REQUIREMENT => Among the lines of the records, please find those that contain the word "HSEsol" and copy them.

━━━━━━━━━━━━━━━━━━━━

Relaxed structures: SrCuBi

In SrCuBi, a fraction x of the Bi atoms was replaced by Sb. Every composition used one cell of 12 atoms with 4 of these sites, and the atoms and the lattice relaxed.

SrCuBi (Cmcm), relaxed in r2SCAN:
{"group": "Cmcm", "cell": {"a": 4.632, "b": 8.016, "c": 8.949}, "sites": [["Bi", "4c", 0, 0.3334, 0.75], ["Cu", "4c", 0, 0.3331, 0.25], ["Sr", "4a", 0, 0, 0]]}

SrCuBi (Cmcm), relaxed in PBEsol:
{"group": "Cmcm", "cell": {"a": 4.597, "b": 7.95, "c": 8.776}, "sites": [["Bi", "4c", 0, 0.3335, 0.75], ["Cu", "4c", 0, 0.333, 0.25], ["Sr", "4a", 0, 0, 0]]}

SrCuBi (Cmcm), relaxed in r2SCAN+D3(BJ)-ATM:
{"group": "Cmcm", "cell": {"a": 4.616, "b": 7.987, "c": 8.843}, "sites": [["Bi", "4c", 0, 0.3334, 0.75], ["Cu", "4c", 0, 0.3331, 0.25], ["Sr", "4a", 0, 0, 0]]}

SrCuBi (Cmcm), relaxed in HSE06:
{"group": "Cmcm", "cell": {"a": 4.664, "b": 8.075, "c": 8.905}, "sites": [["Bi", "4c", 0, 0.3334, 0.75], ["Cu", "4c", 0, 0.3332, 0.25], ["Sr", "4a", 0, 0, 0]]}

SrCuBi (Cmcm), relaxed in HSEsol:
{"group": "Cmcm", "cell": {"a": 4.606, "b": 7.974, "c": 8.776}, "sites": [["Bi", "4c", 0, 0.3334, 0.75], ["Cu", "4c", 0, 0.3332, 0.25], ["Sr", "4a", 0, 0, 0]]}

Sr4Cu4Bi3Sb (Imm2), relaxed in PBEsol:
{"group": "Imm2", "cell": {"a": 4.562, "b": 17.535, "c": 7.899}, "sites": [["Bi", "2a", 0, 0, 0.6657], ["Bi", "4d", 0, 0.2506, 0.3333], ["Cu", "2a", 0, 0, 0.3251], ["Cu", "2b", 0, 0.5, 0.3417], ["Cu", "4d", 0, 0.249, 0.6667], ["Sb", "2b", 0, 0.5, 0.6679], ["Sr", "4d", 0, 0.1238, 0.002], ["Sr", "4d", 0, 0.3756, 0.9979]]}

Sr4Cu4Bi3Sb (Imm2), relaxed in HSE06:
{"group": "Imm2", "cell": {"a": 4.633, "b": 17.778, "c": 8.026}, "sites": [["Bi", "2a", 0, 0, 0.6659], ["Bi", "4d", 0, 0.2504, 0.3333], ["Cu", "2a", 0, 0, 0.3255], ["Cu", "2b", 0, 0.5, 0.3414], ["Cu", "4d", 0, 0.2493, 0.6666], ["Sb", "2b", 0, 0.5, 0.6677], ["Sr", "4d", 0, 0.1241, 0.0015], ["Sr", "4d", 0, 0.3756, 0.9983]]}

Sr2Cu2BiSb (C2/m), relaxed in PBEsol:
{"group": "C2/m", "cell": {"a": 19.199, "b": 4.527, "c": 7.847, "beta": 114.12}, "sites": [["Bi", "4i", 0.1256, 0, 0.7913], ["Cu", "4i", 0.1241, 0, 0.4495], ["Cu", "4i", 0.1257, 0.5, 0.9675], ["Sb", "4i", 0.1245, 0.5, 0.2926], ["Sr", "2a", 0, 0, 0], ["Sr", "2d", 0, 0.5, 0.5], ["Sr", "4i", 0.2494, 0, 0.2533]]}

Sr2Cu2BiSb (C2/m), relaxed in HSE06:
{"group": "C2/m", "cell": {"a": 19.455, "b": 4.602, "c": 7.977, "beta": 114.19}, "sites": [["Bi", "4i", 0.1253, 0, 0.7912], ["Cu", "4i", 0.1241, 0, 0.4498], ["Cu", "4i", 0.1258, 0.5, 0.9672], ["Sb", "4i", 0.1247, 0.5, 0.2925], ["Sr", "2a", 0, 0, 0], ["Sr", "2d", 0, 0.5, 0.5], ["Sr", "4i", 0.2497, 0, 0.253]]}

Sr2Cu2BiSb (C2/m), relaxed in HSEsol:
{"group": "C2/m", "cell": {"a": 19.188, "b": 4.546, "c": 7.88, "beta": 114.24}, "sites": [["Bi", "4i", 0.1254, 0, 0.7912], ["Cu", "4i", 0.1242, 0, 0.4502], ["Cu", "4i", 0.1257, 0.5, 0.9668], ["Sb", "4i", 0.1247, 0.5, 0.2925], ["Sr", "2a", 0, 0, 0], ["Sr", "2d", 0, 0.5, 0.5], ["Sr", "4i", 0.2496, 0, 0.2528]]}

Sr4Cu4BiSb3 (Imm2), relaxed in PBEsol:
{"group": "Imm2", "cell": {"a": 4.496, "b": 17.509, "c": 7.79}, "sites": [["Bi", "2b", 0, 0.5, 0.3345], ["Cu", "2a", 0, 0, 0.6585], ["Cu", "2b", 0, 0.5, 0.6745], ["Cu", "4d", 0, 0.2507, 0.3335], ["Sb", "2a", 0, 0, 0.3319], ["Sb", "4d", 0, 0.2495, 0.6667], ["Sr", "4d", 0, 0.1262, 0.002], ["Sr", "4d", 0, 0.3744, 0.9982]]}

Sr4Cu4BiSb3 (Imm2), relaxed in r2SCAN+D3(BJ)-ATM:
{"group": "Imm2", "cell": {"a": 4.521, "b": 17.635, "c": 7.834}, "sites": [["Bi", "2b", 0, 0.5, 0.3344], ["Cu", "2a", 0, 0, 0.6585], ["Cu", "2b", 0, 0.5, 0.6745], ["Cu", "4d", 0, 0.2506, 0.3334], ["Sb", "2a", 0, 0, 0.332], ["Sb", "4d", 0, 0.2497, 0.6667], ["Sr", "4d", 0, 0.126, 0.0016], ["Sr", "4d", 0, 0.3745, 0.9985]]}

Sr4Cu4BiSb3 (Imm2), relaxed in HSE06:
{"group": "Imm2", "cell": {"a": 4.574, "b": 17.707, "c": 7.924}, "sites": [["Bi", "2b", 0, 0.5, 0.3343], ["Cu", "2a", 0, 0, 0.6589], ["Cu", "2b", 0, 0.5, 0.6743], ["Cu", "4d", 0, 0.2507, 0.3334], ["Sb", "2a", 0, 0, 0.3322], ["Sb", "4d", 0, 0.2497, 0.6667], ["Sr", "4d", 0, 0.1259, 0.0016], ["Sr", "4d", 0, 0.3744, 0.9985]]}

SrCuSb (P63/mmc), relaxed in r2SCAN:
{"group": "P6_3/mmc", "cell": {"a": 4.509, "c": 8.894}, "sites": [["Cu", "2d", "1/3", "2/3", 0.75], ["Sb", "2c", "1/3", "2/3", 0.25], ["Sr", "2a", 0, 0, 0]]}

SrCuSb (P63/mmc), relaxed in r2SCAN+D3(BJ)-ATM:
{"group": "P6_3/mmc", "cell": {"a": 4.492, "c": 8.807}, "sites": [["Cu", "2d", "1/3", "2/3", 0.75], ["Sb", "2c", "1/3", "2/3", 0.25], ["Sr", "2a", 0, 0, 0]]}

SrCuSb (P63/mmc), relaxed in HSE06:
{"group": "P6_3/mmc", "cell": {"a": 4.545, "c": 8.837}, "sites": [["Cu", "2d", "1/3", "2/3", 0.75], ["Sb", "2c", "1/3", "2/3", 0.25], ["Sr", "2a", 0, 0, 0]]}

SrCuSb (started in P63/mmc), relaxed in HSEsol:
{"group": "Cmcm", "cell": {"a": 4.491, "b": 7.778, "c": 8.72}, "sites": [["Cu", "4c", 0, 0.3333, 0.25], ["Sb", "4c", 0, 0.3334, 0.75], ["Sr", "4a", 0, 0, 0]]}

━━━━━━━━━━━━━━━━━━━━

WRITTEN ANSWER =>
SrCuBi (Cmcm), relaxed in HSEsol:
Sr2Cu2BiSb (C2/m), relaxed in HSEsol:
SrCuSb (started in P63/mmc), relaxed in HSEsol:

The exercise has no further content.